Blockbuster To Declare Bankruptcy

Not verified, but likely, the news that today Blockbuster will announce bankruptcy. The end of the brick and mortar video store. The rise of digital and on demand. Buy the DVD at Target or Walmart or rent it inside the home. And while Netflix has been successfully transitioning itself to digital, Blockbuster found itself too late to the game. Once the leader and now looking like a footnote in history. Is it Chapter 7 or 13, I haven't heard. But with Blockbuster already closing stores, the end is near.

Is this a precursor to other brick and mortar stores where digital replaces hard copy. Should Game Stop be worried? Is Barnes & Noble on its last legs? The rise of new technology does not necessarily harbor the end of another. For B&N, it is the rise of the Nook. Being on top doesn't mean staying on top. The leader must continue to innovate and adapt or like Blockbuster, they will eventually fail.

Cable companies are facing the same threat from digital leading to cord cutting of cable and phone in the home. The same learnings apply. Innovate, adapt, or else.

1 comment:

  1. Blockbuster died because it was a dinosaur. It came to the new delivery methods and rental paradigms too late, and it was always fighting an uphill battle against people's memories of standing in line, paying huge late fees, and other ways Blockbuster squandered customer goodwill.

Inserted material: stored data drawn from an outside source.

DFT results

At the PBEsol level, a 3-atom Cu cluster on bare TiN(111), ending in Ti (lowest form found, unreacted with the surface) (remark: the same calculation in r2SCAN+rVV10 missed its lab check; the slab's magnetism may be an artefact) shows an energy per atom relative to the bulk metal of 0.03 eV and a binding energy per atom against free atoms (positive if bound) of 4.05 eV.

According to ωB97M-V//ωB97X-D3(BJ), the product adduct in the gas-phase ligand-exchange reaction of Nb(CH3O)5 with Si2H6 to give NbH(CH3O)4 and CH3OSiH2SiH3 (S = 0) (remark: not checked against measurements) has an enthalpy at 298 K relative to the separated reactants of -16.5 kJ/mol.

At the r2SCAN ΔSCF on r2SCAN+rVV10 geometries level, a C atom (bonded to 2 H, O and C) of intact adsorbed BuOH on SiO2 (amorphous, dried, strained and exposed Si, free OH: 1.4/nm²) (adsorbate coverage of 0.69 per nm²) (remark: its lab check passed, but had no case like this; one small patch, and a learned potential made the glass; the surface is metastable, as it has a lower form) shows a core-level C 1s binding energy (from the vacuum level of the adsorbate-free surface, calibrated to one measured line) of 293.22 eV.

At the HSE06 on r2SCAN geometries level, an O atom (bonded to 4 In; 3.50 Å from the defect) at an O vacancy (charge 0; the missing O was bonded to 2 In and 1 Ga; nearest metals Ga at 1.6 Å, In at 2.2 Å, In at 2.6 Å, Ga at 3.0 Å and In at 3.6 Å) in non-crystalline In-Ga oxide of metal composition In:Ga = 3:1 (remark: such values missed their lab check; a learned potential made the glass) shows a quadrupole coupling C_Q of ¹⁷O of -2.34 MHz.

At the HSE06 level, a N2 molecule at an interstitial site in amorphous InGaZnO with an In:Ga:Zn ratio of 5:1:6 (at a site beside a void where it rests at charge 0 as an N2 molecule, with N bonded to Zn at 2.13 Å, and N bonded to In at 2.56 Å, Fermi level at the conduction band minimum, against N2 gas) (remark: a learned potential made the glass; not checked against measurements; without dispersion; one site in one model) shows a formation energy (charge 0) of 1.41 eV.

At the PBE0-D3(BJ)//ωB97X-D3(BJ) level, the gas-phase dissociation TaCl(NH2) → Ta(NH2) + Cl (remark: not checked against measurements; a ground state's spin is unsure) shows a bond dissociation energy at 0 K of 5.00 eV.

At the r2SCAN level, wurtzite AlN with Gd on 16.7% of the cation sites ((0001) film at 0% biaxial strain, one quasi-random Al40Gd8N48 cell, single domain) (remark: not checked against measurements) shows an elastic constant C11 of 312 GPa, an elastic constant C12 of 134 GPa, an elastic constant C13 of 113 GPa, an elastic constant C33 of 301 GPa and an elastic constant C44 of 92 GPa.

At the rev-vdW-DF2//r2SCAN+rVV10 level, the reaction N-H* + MoOF4 → N-MoOF3* + HF at a full inhibitor layer of acetylacetone (enol) (bound by Hacac + NH2* → C5H7O2* + NH3; 3.4 per nm²) on amorphous Si3N4 surface with 4.3 NH2 nm⁻² and 4.3 NH nm⁻² (in-plane cell area 1.16 nm²) (remark: not checked against measurements; from a constrained structure, not a true saddle; its edge-sharing tetrahedra may be unusually reactive; one patch of a glass that a learned potential made; the slab has a lower form) shows a transition-state energy (relative to the separated reactants) of 0.83 eV, an activation barrier (from the adsorbed state) of 1.95 eV and a shift of the transition-state energy by the inhibitor (inhibited less uninhibited surface, each at its best site) of 1.42 eV.

According to harmonic transition-state theory on r2SCAN+rVV10//rev-vdW-DF2, the elementary step Cu(cyclo[CH2CH2CHCHCH2CHCHCH])(ads) → Cu(ads) + cyclo[CH2CH2CHCHCH2CHCHCH](ads) on the Cu(111) surface (remark: the same calculation in rev-vdW-DF2 missed its lab check on barriers; DFT didn't follow the whole path) has a log10 of the forward rate constant in s⁻¹ (200 °C) of 6.4, a log10 of the forward rate constant in s⁻¹ (300 °C) of 7.4, a log10 of the forward rate constant in s⁻¹ (400 °C) of 8.0 and a log10 of the backward rate constant in s⁻¹ (300 °C, per site at unit coverages) of 10.9.

At the ωB97M-V//ωB97X-D3(BJ) level, the gas-phase bond fission of PO2Br yielding POBr + O (remark: not checked against measurements) shows a bond dissociation energy at 0 K of 4.82 eV.

At the r2SCAN+rVV10//rev-vdW-DF2 level, the sublimation 1/2 Al2(C7H17N2)2H4(s) → AlC7H19N2(g) (C7H17N2 has SMILES CN(C)CC(C)(C)C[NH-]) (hypothetical molecular crystal isostructural with its gallium counterpart, space group P21/c, 2 formula units per primitive cell) (remark: the same calculation in rev-vdW-DF2 missed its lab check on differences between like compounds) shows a static sublimation energy (no vibrations) of 121.1 kJ/mol and a sublimation enthalpy at 298 K (estimated as the static energy minus 2RT) of 116.1 kJ/mol.

According to HSE06, Ge_Ga in β-Ga2O3 in C2/m, monoclinic (Wyckoff letter i, multiplicity 4, bonded to 4 O, mean bond length 1.85 Å) has a distance from the Ge atom to its nearest neighbour, O (charge +1) of 1.75 Å and a displacement of the Ge atom from the lattice site (charge +1) of 0.01 Å.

    Basically, Blockbuster stopped innovating and had built up such a large base of dissatisfied customers that people were reluctant to go back once they'd escaped Blockbuster's orbit.

    Blockbuster's death is not so much a tale of the death of Brick & Mortar, but a tale of a company that got complacent, stopped innovating, and forgot that its biggest asset was its customers.